ORIGINALLY PUBLISHED IN THE GEORGIA STRAIGHT, SEPT. 7, 1995
When The Pursuit of Happiness made a splash on the Canadian music scene with its 1988 Love Junk album, it was signed to Chrysalis Records. When 1993’s The Downward Road came out, the band had hooked up with the Mercury label. Now that the group’s new Where’s the Bone disc has been issued by the Iron Music Group, you might well ask: is TPOH leader Moe Berg just plain hard to get along with, or what?
“We always have such a crappy time,” says Berg, calling from the band’s Toronto base in advance of the cross-country tour that will bring it to the Town Pump on Wednesday and Thursday (September 13-14). “I mean, the problem, especially when signing with an American label, is that it tends to be so big that you’re usually counting on a few allies, who are going to be the ones at the company looking out for ya. So if they leave the company you’re kinda stranded, and that, unfortunately, is what happened to us in both those situations.”
Although frustrated by continual label-leaping, Berg has managed to keep a smile—or at least a cheeky glance—colouring his lyrics.
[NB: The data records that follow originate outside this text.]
Ba0.5Pb0.5ZrO3/BaZrO3 on Ba0.5Pb0.5ZrO3(001) / a dielectric-dependent hybrid with spin–orbit coupling (remark: this method failed a lab check: barrier for electrons) / electron barrier from the first layer into the second: 0.143 eV
K0.5Ag0.5NbO3/LaGa0.25Sc0.75O3 heterostructure on a (001) K0.5Ag0.5NbO3 substrate / a dielectric-dependent hybrid with spin–orbit coupling (remark: this method failed a lab check: barrier for electrons) / electron barrier from the first layer into the second: 3.259 eV
Zn0.0625Cd0.75Mg0.1875S/ZnS0.375Se0.3125Te0.3125 on GaAs(110) / HSE06 with spin–orbit coupling / electron barrier from the first layer into the second: 0.535 eV / hole barrier from the first layer into the second: -0.962 eV / theoretical first layer's gap: 2.490 eV / theoretical second layer's gap: 2.063 eV
BiLuO3/BaZr0.75Ti0.25O3 on BaZr0.75Ti0.25O3(001) / a dielectric-dependent hybrid with spin–orbit coupling (remark: this method failed a lab check: barrier for electrons) / electron barrier from the first layer into the second: -0.366 eV
β-Al0.5In0.25Ga1.25O3/β-AlGaO3 heterostructure on a (010) β-Al0.5In0.25Ga1.25O3 substrate / a dielectric-dependent hybrid with spin–orbit coupling / electron barrier from the first layer into the second: 0.832 eV / theoretical first layer's gap: 5.135 eV / theoretical second layer's gap: 6.057 eV
potassium niobate/strontium zirconate heterostructure on a (001) SrZrO3 substrate / a dielectric-dependent hybrid with spin–orbit coupling (remark: this method failed a lab check: barrier for electrons) / electron barrier from the first layer into the second: 2.446 eV
KTa0.25Nb0.75O3/potassium tantalate heterostructure on a (001) KTa0.75Nb0.25O3 substrate / a dielectric-dependent hybrid with spin–orbit coupling (remark: this method failed a lab check: barrier for electrons) / electron barrier from the first layer into the second: 0.593 eV
GaAs0.9375P0.0625/AlAs0.125P0.875 heterostructure on a (001) GaP0.8125Sb0.1875 substrate / HSE06 with spin–orbit coupling / electron barrier from the first layer into the second: -0.437 eV / hole barrier from the first layer into the second: 1.015 eV / theoretical first layer's gap: 1.455 eV / theoretical second layer's gap: 2.032 eV
InAs0.4375Sb0.5625/aluminum antimonide heterostructure on a (001) InAs0.4375Sb0.5625 substrate / HSE06 with spin–orbit coupling (remark: a layer has next to no gap) / electron barrier from the first layer into the second: 1.048 eV / hole barrier from the first layer into the second: 0.146 eV / theoretical first layer's gap: 0.014 eV / theoretical second layer's gap: 1.209 eV
In0.875Al0.125P/InAs0.125P0.875 heterostructure on a (001) InP substrate / HSE06 with spin–orbit coupling / electron barrier from the first layer into the second: -0.225 eV / hole barrier from the first layer into the second: -0.114 eV / theoretical first layer's gap: 1.573 eV / theoretical second layer's gap: 1.234 eV
In0.1875Al0.1875Ga0.625As/AlAs0.3125P0.6875 heterostructure on a (001) GaAs substrate / HSE06 with spin–orbit coupling / electron barrier from the first layer into the second: -0.208 eV / hole barrier from the first layer into the second: 0.752 eV / theoretical first layer's gap: 1.336 eV / theoretical second layer's gap: 1.880 eV
Si0.25Ge0.75/Si0.09375Ge0.8125Sn0.09375 heterostructure on a (001) Ge substrate / HSE06 with spin–orbit coupling / electron barrier from the first layer into the second: 0.061 eV / hole barrier from the first layer into the second: -0.269 eV / theoretical first layer's gap: 0.788 eV / theoretical second layer's gap: 0.580 eV
β-Al0.5Ga1.5O3/β-Al0.75In0.25GaO3 heterostructure on a (010) β-Al0.75In0.25GaO3 substrate / a dielectric-dependent hybrid with spin–orbit coupling / electron barrier from the first layer into the second: 0.047 eV / theoretical first layer's gap: 5.452 eV / theoretical second layer's gap: 5.548 eV
InP/In0.9375Al0.0625As0.375P0.625 on InP(001) / HSE06 with spin–orbit coupling / electron barrier from the first layer into the second: -0.093 eV / hole barrier from the first layer into the second: -0.205 eV / theoretical first layer's gap: 1.384 eV / theoretical second layer's gap: 1.086 eV
germanium/AlAs0.9375P0.0625 heterostructure on a (110) GaAs substrate / HSE06 with spin–orbit coupling (remark: this method failed a lab check: barrier for electrons) / electron barrier from the first layer into the second: -0.019 eV
In0.1875Al0.6875Ga0.125As0.75Sb0.25/In0.625Al0.375As heterostructure on a (001) InP substrate / HSE06 with spin–orbit coupling / electron barrier from the first layer into the second: -0.530 eV / hole barrier from the first layer into the second: 0.106 eV / theoretical first layer's gap: 1.572 eV / theoretical second layer's gap: 1.149 eV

Calculated properties

LaAs2 (P21/c), (10-2) surface, ending in As over LaAs
functional: r2SCAN+rVV10
direction-averaged surface stress (tensile positive): 1.3 N/m

SnSrBaSe4 (Ama2), (010)-oriented surface, outermost layer a half layer of Ba, subsurface Se
functional: r2SCAN+rVV10
direction-averaged surface stress (tensile positive): 0.0 N/m

tetragonal perovskite SnTiO3 (P4mm), (110)-oriented surface, outermost layer a half layer of O, subsurface TiSnO
functional: DFT-r2SCAN
direction-averaged surface stress (tensile positive): -1.8 N/m

Ru2CeSi2 (I4/mmm), (101)-oriented surface, outermost layer Si, subsurface Ru
functional: DFT-r2SCAN
direction-averaged surface stress (tensile positive): 1.4 N/m

ZnPtEr (Pnma), (001)-oriented surface, outermost layer Er, subsurface Pt
functional: DFT-r2SCAN
direction-averaged surface stress (tensile positive): 0.2 N/m

Ni2B (I4/mcm), (110)-oriented surface, outermost layer a half layer of Ni, subsurface Ni
functional: DFT-r2SCAN
direction-averaged surface stress (tensile positive): 2.5 N/m

fibrous red P (P-1), (-111) surface, ending in 12 P over P
functional: r2SCAN+rVV10
direction-averaged surface stress (tensile positive): 0.0 N/m

Ti5CN4 (Immm), (010)-oriented surface, outermost layer Ti5CN4, subsurface Ti5CN4
functional: DFT-r2SCAN
direction-averaged surface stress (tensile positive): 4.2 N/m

Sr4LiB3N6 (Im-3m), (100)-oriented surface, outermost layer a half layer of Sr, subsurface N
functional: DFT-r2SCAN
remark: The ionisation energy lies outside the usual range, so it may be wrong
direction-averaged surface stress (tensile positive): -0.1 N/m

Y3Co3Al (Cmcm), (010) surface, ending in 2 Y over Co
functional: DFT-r2SCAN
direction-averaged surface stress (tensile positive): 1.7 N/m

Zr8Pd3Zn (P4/mmm), (001) surface, ending in half a plane of Pd over Zr, Zr, Pd, Zr, Zr and Zn
functional: DFT-r2SCAN
direction-averaged surface stress (tensile positive): 1.2 N/m

NiB (I41/amd), (110) surface, ending in NiB over NiB
functional: DFT-r2SCAN
direction-averaged surface stress (tensile positive): 5.6 N/m

ZnCaSrSbAs (Cmc2_1), (130)-oriented surface, outermost layer Ca, subsurface Zn
functional: r2SCAN+rVV10
direction-averaged surface stress (tensile positive): 0.4 N/m

GaAuTi6 (Pm-3), (111)-oriented surface, outermost layer a half layer of Au, subsurface 3 Ti
functional: DFT-r2SCAN
direction-averaged surface stress (tensile positive): 1.4 N/m

In3Rb2 (I4/mmm), (102)-oriented surface, outermost layer RbIn2, subsurface Rb2In2
functional: DFT-r2SCAN
direction-averaged surface stress (tensile positive): 0.1 N/m

OsSr2H6 (Fm-3m), (111)-oriented surface, outermost layer Sr, subsurface 3 H
functional: DFT-r2SCAN
direction-averaged surface stress (tensile positive): 1.1 N/m

NbHfC2 (R-3m), (10-14)-oriented surface, outermost layer NbHfC2, subsurface NbHfC2
functional: DFT-r2SCAN
direction-averaged surface stress (tensile positive): 3.6 N/m

Ti2InC (P63/mmc), (10-10) surface, ending in In (out of Ti2In) over 2 Ti (out of Ti2In) and 2 C
functional: DFT-r2SCAN
direction-averaged surface stress (tensile positive): 1.6 N/m

BiTlTe2 (R-3m), (0001)-oriented surface, outermost layer a half layer of Tl, subsurface Te
functional: r2SCAN+rVV10
direction-averaged surface stress (tensile positive): 0.4 N/m

Pt4Ti2HfSb4 (I-42m), (001)-oriented surface, outermost layer a half layer of HfSb2, subsurface 2 Pt
functional: DFT-r2SCAN
direction-averaged surface stress (tensile positive): 0.7 N/m

Fe2Ba2N3 (Cmce), (010)-oriented surface, outermost layer a half layer of N, subsurface Ba
functional: DFT-r2SCAN
direction-averaged surface stress (tensile positive): 0.3 N/m

La2Ni3 (Cmce), (010) surface, ending in La over Ni
functional: DFT-r2SCAN
direction-averaged surface stress (tensile positive): 1.3 N/m

Re3MgLa5O16 (P-1), (112)-oriented surface, outermost layer 2 O, subsurface O
functional: DFT-r2SCAN
direction-averaged surface stress (tensile positive): 0.8 N/m

CuYSi (P6_3/mmc), (10-12)-oriented surface, outermost layer CuSi, subsurface 2 Y
functional: DFT-r2SCAN
direction-averaged surface stress (tensile positive): 1.5 N/m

The humorous bent of TPOH’s first single, “I’m an Adult Now”, is still in evidence on the satirical new tune “White Man”, which includes these lines: “We listen to Ice Cube and Chuckie D and pretend we’re gangstas in our bedroom mirrors/We like rap and funk and Marley and the Wailers, but when we hit 30 it’s Kenny G and James Taylor.”
“I just thought it would be a funny idea for a song,” says Berg. “A lot of our records have explored popular culture, and a lot of pop culture these days is white culture imitating black culture. So I sorta tried to go after the entire spectrum of the white experience, not just a particular part of it.”
Another track on Where’s the Bone that should elicit chuckles is “Gretzky Rocks”, a whimsical tribute to hockey’s all-time greatest player (next to Bobby Orr). Berg and his bandmates filmed a rather comical video to accompany the tune, but they didn’t convince the Great One to do a cameo. Maybe if they’d tossed in a few Domino’s pizzas…
“We actually talked to his people about the possibility of his father being in it,” says Berg, “and to see if we could get some old archival footage of him. But when the L.A. Kings missed the playoffs I think they were just too sensitive about the whole thing, and they kinda put the kibosh on it.”
One recurring line in “Gretzky Rocks” demands closer scrutiny—the one in which Berg prefaces his assertion that Gretzky rocks with the claim “Actually I like the Hawks.” Now, does he really like the Chicago Blackhawks, or does he just like the fact that their nickname rhymes with “rocks”? (He is sporting a hockey jersey in Where’s the Bone’s liner photo, but it’s not one of those sharp-looking Hawks road jerseys. It’s from some team called the Beavers.)
“No, no—that was just one of those happy coincidences,” says Berg of his lyrical declaration. “I really do like them. I’ve liked them ever since I was a kid.”